Nothing evokes a sense of mystery like a wood chest. It might be one you found at an antique shop, or one that's been passed down through generations of family. It could be a newer chest that's faded or worn and you just want to breathe new life into it. The finish has likely faded or has been worn over time, and because chests are working pieces of furniture, dents, scratches and splinters typically need attention. Refinishing a chest is a good weekend project for all skill levels. The bulk of it can be done in a single day, using simple tools and supplies.

Divide + Conquer

Divide the refinishing job into three steps: repair, sanding + finishing. The sanding, which is probably the most important part of the project, requires most of the morning. Add stain afterwards, if desired. It's a good idea to allow the stain to dry overnight, and then tackle the topcoat the following day.

Sanding is Key

Sanding is the most important part of refinishing. The right tool means everything, and the BLACK+DECKER MOUSE® Detail Sander is ideal for removing old finishes in tight spaces.
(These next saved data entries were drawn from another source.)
We ran r2SCAN on Li3 Mo1 O5 Zn1 (space group P-1, triclinic) and found that its density is 4.76 g/cm³, its energy above competing phases is 53 meV/atom and its cohesive energy is 4.68 eV/atom.
We ran r2SCAN+rVV10 on Br2 Mg1 (space group Ibam, orthorhombic) and found that its net moment is 0.00 μB/atom.
We ran r2SCAN+rVV10 on Ba3 F4 Sb2 Te4 (space group P3m1, trigonal) and found that its density is 5.61 g/cm³, its energy above competing phases is 72 meV/atom and its cohesive energy is 4.25 eV/atom.
When Ag3P16I3 (space group Pmn21) is calculated with HSE06, the calculated least direct gap is 1.03 eV and the calculated band gap with spin-orbit coupling is 1.03 eV.
We ran HSE06 on Cl6 Cs2 In1 K1 (space group Fm-3m, cubic) and found that its calculated band gap is 5.05 eV.
When Li2LaI3 (space group R-3m) is calculated with r2SCAN+rVV10, the energy of formation is -1.31 eV/atom.
We ran r2SCAN, averaged at 300 K on Ba2 Ga1 O6 Ta1 (space group Fm-3m, cubic) and found that its mean hole mass is 2.03 mₑ.
When Be2 Pd1 Rh1 (space group Cmmm, orthorhombic) is calculated with r2SCAN, the calculated band gap is 0.00 eV.
When Cu1 Rb2 S4 V1 (space group Fddd, orthorhombic) is calculated with r2SCAN+rVV10, the static permittivity is 7.0.
We ran r2SCAN on H1 Lu1 (space group P-3m1, trigonal) and found that its volume is 15.4 Å³/atom.
When monoclinic AlNbO₄ (space group C2/m, monoclinic) is calculated with PBEsol (remark: without LO-TO splitting), the top optical phonon is 920 cm-1.
When H1 K3 (space group P-3m1, trigonal) is calculated with r2SCAN+rVV10, the net moment is 0.00 μB/atom.
We ran anisotropic Eliashberg theory in PBEsol on As1 I2 La2 (space group P-3m1, trigonal) and found that its superconducting temperature by anisotropic Eliashberg theory is 0.0 K.
We ran HSE06 on Ag1 Sc1 Se2 (space group P-3m1, trigonal) and found that its calculated band gap is 1.44 eV.
We ran PBEsol on Ge1 K2 O3 (space group Cmc2₁, orthorhombic) and found that its net moment is 0.00 μB/atom.
We ran r2SCAN on O2 Si1 (space group I-42d, tetragonal) and found that its electronic permittivity is 2.19. Experimentally, O2 Si1 (phase not stated) has an electronic permittivity of 2.37.
When S7 Ta2 Ti3 (space group P3m1, trigonal) (wavelength: 633, thickness: 10) is calculated with r2SCAN+D4, the least plasma energy over polarisations is 0.16 eV, the reflectance at 633 nm is 35 %, the plasmonic quality −ε1/ε2 at 633 nm is 0.00, the lightness L* is 65, the redness a* is 4 and the yellowness b* is -5.
We ran Boltzmann equation in PET-MAD, on a structure that the potential relaxed and DFT didn't on MgNb2O4 (space group Pm) (temperature: 300, grain: 20) and found that its share of the lattice thermal conductivity that is tunnelling between modes at 300 K by the Boltzmann equation in a learned potential is 0.0 %, its share of the heat-carrying phonons' scattering that is by four-phonon collisions at 300 K by the Boltzmann equation in a learned potential is 4 %, its free path beyond which half of the heat is carried at 300 K by the Boltzmann equation in a learned potential is 49.0 nm and its mean lattice thermal conductivity in grains of 20 nm at 300 K by the Boltzmann equation in a learned potential is 8.4 W/(m K).
We ran r2SCAN on Ag1 Ca1 Mg2 (space group Pnma, orthorhombic) and found that its volume is 24.6 Å³/atom.
When As1 Si1 Ta1 (space group P4/nmm, tetragonal) is calculated with r2SCAN, the phonon-limited resistivity at 300 K is 42.5 μΩ cm. As measured, As1 Si1 Ta1 (P4/nmm) has a resistivity of 154 μΩ cm (nanostructure, 255 nm, 300 K, four-terminal resistance).
We ran r2SCAN on chalcopyrite-type BeSiP₂ and found that its net moment is 0.00 μB/atom.
When Mg1 Na1 Sb1 (space group P4/nmm, tetragonal) is calculated with derived from G₀W₀@r2SCAN, the calculated mismatch between the G0W0 gap and 2.3 eV is 0.25 eV.
We ran linear response in r2SCAN on Au2 Lu1 (space group I4/mmm, tetragonal) and found that its electron-phonon coupling λ in r2SCAN is 0.18.
When Ca1 Hg1 O2 (space group R-3m, rhombohedral) is calculated with HSE06, the electronic permittivity is 3.60, the lowest optical vibration at Γ is 121 cm⁻¹ and the highest vibration at Γ, with the longitudinal shift is 748 cm⁻¹.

Capable of sanding on three sides, it has internal dust collection and a comfortable, ergonomic shape that fits your hand. It's ideal to use all day if needed.

Applying the Stain

Stains are available in a few different versions. Water + solvent-based formulas require anywhere from minutes to hours to dry. Oil-based stain requires up to 72 hours to dry. All are good products, and the application of both is pretty much the same so the decision will come down to preference. Oil-base stain permeates better than solvent base and dries less quickly (which offers you more application time). Not to mention, woodworking experts claim that oil-base stain adds deeper color. Solvent-base stain gets projects done the same day, and is available in a variety of different colors.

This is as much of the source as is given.